● **WHAT YOU HAVE TO DO**: List every distinct year mentioned in the text on Nancy Pelosi below, from earliest to latest.

● **SOURCE DOCUMENT**:
—————

Former House Speaker Nancy Pelosi, 85, announced on November 6, 2025, that she will not run in 2026 and will retire when her current term ends in early 2027, capping a career that began with a 1987 special election and reshaped House leadership, legislation and party politics.
Nancy Pelosi’s decision not to seek reelection ends one of the most consequential congressional careers in modern U.S. history. In a video message on November 6, 2025, the San Francisco Democrat said she will serve out her term and step aside in January 2027. Multiple outlets reported the announcement and timeline, noting she was first elected in 1987 and has served nearly four decades. (washingtonpost.com)
Elected in a 1987 special election at age 47 after the death of Rep. Sala Burton—who, according to contemporaneous accounts and oral histories, urged Pelosi on her deathbed to run—Pelosi arrived as a homemaker-turned-party organizer and mother of five. At the time, just 25 women served in the House and Senate combined, and there was no women’s restroom off the House floor, a facility the chamber did not add until 2011. (upi.com)
Pelosi made history in 2007 as the first woman to hold the speakership and declared, “For our daughters and our granddaughters, today we have broken the marble ceiling.” She later reclaimed the gavel in 2019, serving two nonconsecutive terms through January 2023. (washingtonpost.com)

—————

● **DATASET EXCERPT**:
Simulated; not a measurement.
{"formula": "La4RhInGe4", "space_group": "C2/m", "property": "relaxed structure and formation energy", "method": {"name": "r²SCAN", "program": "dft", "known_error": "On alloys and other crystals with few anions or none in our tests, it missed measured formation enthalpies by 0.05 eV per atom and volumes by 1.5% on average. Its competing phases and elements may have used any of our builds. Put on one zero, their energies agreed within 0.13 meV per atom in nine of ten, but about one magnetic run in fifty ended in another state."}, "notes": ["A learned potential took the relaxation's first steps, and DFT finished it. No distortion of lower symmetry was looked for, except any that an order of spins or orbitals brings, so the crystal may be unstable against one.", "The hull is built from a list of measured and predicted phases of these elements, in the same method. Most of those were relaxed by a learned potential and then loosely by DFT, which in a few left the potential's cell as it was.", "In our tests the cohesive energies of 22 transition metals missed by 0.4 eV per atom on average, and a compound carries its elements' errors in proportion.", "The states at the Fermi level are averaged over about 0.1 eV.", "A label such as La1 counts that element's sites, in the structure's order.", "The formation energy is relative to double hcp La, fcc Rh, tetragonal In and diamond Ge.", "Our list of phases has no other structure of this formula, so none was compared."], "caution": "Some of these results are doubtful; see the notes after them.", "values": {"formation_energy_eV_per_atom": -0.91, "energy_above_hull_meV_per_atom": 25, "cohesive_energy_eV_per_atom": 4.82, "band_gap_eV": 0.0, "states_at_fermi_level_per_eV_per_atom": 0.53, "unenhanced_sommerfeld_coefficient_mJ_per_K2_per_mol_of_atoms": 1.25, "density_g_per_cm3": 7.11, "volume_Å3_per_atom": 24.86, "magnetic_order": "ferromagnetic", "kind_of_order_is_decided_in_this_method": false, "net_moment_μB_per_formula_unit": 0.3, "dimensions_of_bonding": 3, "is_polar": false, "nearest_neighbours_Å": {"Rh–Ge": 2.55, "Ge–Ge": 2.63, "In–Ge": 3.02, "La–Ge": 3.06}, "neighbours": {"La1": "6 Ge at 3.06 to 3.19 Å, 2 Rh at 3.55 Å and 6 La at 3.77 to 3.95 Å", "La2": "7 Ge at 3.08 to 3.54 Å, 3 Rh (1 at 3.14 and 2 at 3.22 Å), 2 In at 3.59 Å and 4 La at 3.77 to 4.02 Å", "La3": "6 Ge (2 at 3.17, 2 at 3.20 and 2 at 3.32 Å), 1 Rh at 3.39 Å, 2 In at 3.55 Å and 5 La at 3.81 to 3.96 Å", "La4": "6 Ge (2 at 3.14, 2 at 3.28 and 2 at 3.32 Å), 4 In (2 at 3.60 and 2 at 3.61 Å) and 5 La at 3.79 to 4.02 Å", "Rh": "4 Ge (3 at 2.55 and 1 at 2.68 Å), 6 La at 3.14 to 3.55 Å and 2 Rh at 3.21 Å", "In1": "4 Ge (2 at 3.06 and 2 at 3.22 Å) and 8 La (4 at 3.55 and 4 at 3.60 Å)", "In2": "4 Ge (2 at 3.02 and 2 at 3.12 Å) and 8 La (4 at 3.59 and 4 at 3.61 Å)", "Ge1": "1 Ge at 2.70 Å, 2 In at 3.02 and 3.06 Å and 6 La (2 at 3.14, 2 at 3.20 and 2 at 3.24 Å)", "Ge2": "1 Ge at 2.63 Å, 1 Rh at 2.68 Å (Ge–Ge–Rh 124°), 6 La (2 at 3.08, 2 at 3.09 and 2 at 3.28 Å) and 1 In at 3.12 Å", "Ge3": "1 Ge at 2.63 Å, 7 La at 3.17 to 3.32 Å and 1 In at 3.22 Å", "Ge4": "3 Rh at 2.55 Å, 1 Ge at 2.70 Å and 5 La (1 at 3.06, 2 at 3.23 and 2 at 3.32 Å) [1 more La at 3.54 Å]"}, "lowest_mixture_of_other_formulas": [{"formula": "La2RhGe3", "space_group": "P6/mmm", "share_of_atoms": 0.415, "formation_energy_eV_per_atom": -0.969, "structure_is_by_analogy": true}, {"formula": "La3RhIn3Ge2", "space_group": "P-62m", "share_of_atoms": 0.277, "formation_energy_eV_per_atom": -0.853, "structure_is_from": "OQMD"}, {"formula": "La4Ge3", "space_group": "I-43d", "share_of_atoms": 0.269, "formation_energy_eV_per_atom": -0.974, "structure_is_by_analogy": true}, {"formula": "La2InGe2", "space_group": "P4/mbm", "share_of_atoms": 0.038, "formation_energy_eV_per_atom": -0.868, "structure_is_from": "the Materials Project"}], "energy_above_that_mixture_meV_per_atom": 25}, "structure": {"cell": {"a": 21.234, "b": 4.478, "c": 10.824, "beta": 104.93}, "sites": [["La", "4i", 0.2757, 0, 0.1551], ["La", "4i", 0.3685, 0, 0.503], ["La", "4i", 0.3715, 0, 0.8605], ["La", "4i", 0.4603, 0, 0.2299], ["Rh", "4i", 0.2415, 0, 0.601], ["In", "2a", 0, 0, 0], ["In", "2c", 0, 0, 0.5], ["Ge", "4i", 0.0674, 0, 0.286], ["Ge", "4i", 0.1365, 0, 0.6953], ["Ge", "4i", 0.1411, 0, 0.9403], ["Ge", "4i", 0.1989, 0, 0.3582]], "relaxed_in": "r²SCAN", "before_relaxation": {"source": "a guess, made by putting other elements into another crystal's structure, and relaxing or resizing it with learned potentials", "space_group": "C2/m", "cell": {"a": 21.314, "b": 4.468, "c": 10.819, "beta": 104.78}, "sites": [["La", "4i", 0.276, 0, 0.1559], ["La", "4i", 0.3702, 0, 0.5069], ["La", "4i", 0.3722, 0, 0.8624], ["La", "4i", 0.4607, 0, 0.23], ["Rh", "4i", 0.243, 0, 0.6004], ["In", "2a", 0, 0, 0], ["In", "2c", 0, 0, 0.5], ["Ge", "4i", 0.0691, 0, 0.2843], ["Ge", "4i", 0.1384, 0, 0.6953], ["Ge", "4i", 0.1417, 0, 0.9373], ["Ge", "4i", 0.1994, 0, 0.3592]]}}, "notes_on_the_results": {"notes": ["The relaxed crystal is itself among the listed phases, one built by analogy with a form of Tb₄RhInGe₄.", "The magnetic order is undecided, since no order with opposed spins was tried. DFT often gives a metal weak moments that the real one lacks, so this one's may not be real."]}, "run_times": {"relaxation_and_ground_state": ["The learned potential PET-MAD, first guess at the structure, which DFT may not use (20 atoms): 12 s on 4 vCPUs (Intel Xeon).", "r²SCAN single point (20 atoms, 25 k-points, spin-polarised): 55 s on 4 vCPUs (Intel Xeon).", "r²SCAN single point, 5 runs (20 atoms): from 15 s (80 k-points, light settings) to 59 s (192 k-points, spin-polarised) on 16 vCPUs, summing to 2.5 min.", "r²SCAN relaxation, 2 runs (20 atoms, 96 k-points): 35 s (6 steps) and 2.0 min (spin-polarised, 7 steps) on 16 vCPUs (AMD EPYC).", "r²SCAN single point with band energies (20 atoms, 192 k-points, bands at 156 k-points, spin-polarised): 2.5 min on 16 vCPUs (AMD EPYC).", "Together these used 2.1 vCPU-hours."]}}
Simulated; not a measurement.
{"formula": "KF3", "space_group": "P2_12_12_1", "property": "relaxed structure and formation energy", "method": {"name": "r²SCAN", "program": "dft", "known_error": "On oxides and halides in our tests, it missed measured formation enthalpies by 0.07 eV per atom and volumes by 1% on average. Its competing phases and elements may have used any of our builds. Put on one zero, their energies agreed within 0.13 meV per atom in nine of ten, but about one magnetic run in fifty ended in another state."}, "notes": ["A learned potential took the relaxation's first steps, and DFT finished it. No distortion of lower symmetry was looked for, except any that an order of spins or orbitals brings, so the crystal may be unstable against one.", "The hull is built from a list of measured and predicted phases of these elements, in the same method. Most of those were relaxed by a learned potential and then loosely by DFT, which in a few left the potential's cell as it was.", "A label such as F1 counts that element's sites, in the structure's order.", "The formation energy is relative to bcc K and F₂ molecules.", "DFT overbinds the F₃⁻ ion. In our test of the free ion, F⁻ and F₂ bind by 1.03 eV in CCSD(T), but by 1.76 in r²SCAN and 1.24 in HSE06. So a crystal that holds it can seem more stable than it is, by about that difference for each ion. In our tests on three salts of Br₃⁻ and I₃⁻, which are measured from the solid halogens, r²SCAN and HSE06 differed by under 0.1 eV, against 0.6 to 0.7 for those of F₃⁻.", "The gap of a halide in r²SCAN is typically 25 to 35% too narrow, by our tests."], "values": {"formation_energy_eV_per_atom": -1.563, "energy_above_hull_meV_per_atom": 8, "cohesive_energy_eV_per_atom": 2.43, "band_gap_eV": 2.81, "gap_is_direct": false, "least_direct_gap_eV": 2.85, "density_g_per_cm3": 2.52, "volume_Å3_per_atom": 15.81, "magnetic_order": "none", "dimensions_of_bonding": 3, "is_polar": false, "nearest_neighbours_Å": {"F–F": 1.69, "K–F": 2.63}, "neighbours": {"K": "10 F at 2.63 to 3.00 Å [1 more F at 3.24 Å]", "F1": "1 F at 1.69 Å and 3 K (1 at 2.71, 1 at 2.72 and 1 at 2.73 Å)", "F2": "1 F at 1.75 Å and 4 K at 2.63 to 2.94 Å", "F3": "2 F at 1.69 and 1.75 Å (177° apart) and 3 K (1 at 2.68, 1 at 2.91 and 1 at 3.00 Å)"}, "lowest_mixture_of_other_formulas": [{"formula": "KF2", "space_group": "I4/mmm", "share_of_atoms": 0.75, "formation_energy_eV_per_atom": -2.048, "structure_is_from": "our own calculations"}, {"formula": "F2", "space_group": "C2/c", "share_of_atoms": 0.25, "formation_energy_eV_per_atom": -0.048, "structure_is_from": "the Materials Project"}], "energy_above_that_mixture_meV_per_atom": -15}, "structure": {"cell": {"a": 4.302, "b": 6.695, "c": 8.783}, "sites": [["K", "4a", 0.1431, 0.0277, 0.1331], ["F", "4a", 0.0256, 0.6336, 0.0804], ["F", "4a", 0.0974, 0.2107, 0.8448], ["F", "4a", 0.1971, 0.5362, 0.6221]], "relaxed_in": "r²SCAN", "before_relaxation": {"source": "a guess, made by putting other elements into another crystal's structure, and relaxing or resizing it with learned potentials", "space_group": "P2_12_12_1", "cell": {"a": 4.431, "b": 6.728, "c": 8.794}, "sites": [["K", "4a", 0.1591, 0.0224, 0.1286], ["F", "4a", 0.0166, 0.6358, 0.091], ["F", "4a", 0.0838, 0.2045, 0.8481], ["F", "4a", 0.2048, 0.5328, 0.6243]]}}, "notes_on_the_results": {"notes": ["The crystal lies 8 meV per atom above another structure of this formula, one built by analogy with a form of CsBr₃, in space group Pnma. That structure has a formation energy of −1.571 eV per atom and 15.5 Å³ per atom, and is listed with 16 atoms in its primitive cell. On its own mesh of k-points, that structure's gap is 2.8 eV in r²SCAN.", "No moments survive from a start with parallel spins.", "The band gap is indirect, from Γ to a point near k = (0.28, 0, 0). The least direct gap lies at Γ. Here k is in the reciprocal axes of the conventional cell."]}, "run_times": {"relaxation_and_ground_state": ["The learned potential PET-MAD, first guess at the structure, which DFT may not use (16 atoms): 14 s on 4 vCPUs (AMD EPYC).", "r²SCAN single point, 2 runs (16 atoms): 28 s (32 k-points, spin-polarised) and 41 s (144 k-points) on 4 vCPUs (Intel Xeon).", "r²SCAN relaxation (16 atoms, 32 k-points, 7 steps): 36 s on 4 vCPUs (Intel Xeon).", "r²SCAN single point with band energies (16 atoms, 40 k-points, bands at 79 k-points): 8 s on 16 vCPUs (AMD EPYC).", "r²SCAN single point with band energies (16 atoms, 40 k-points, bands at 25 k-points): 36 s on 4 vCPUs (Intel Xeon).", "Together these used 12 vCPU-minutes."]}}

—————

● **TASK OUTPUT**: 1987, 2007, 2011, 2019, 2023, 2025, 2026, 2027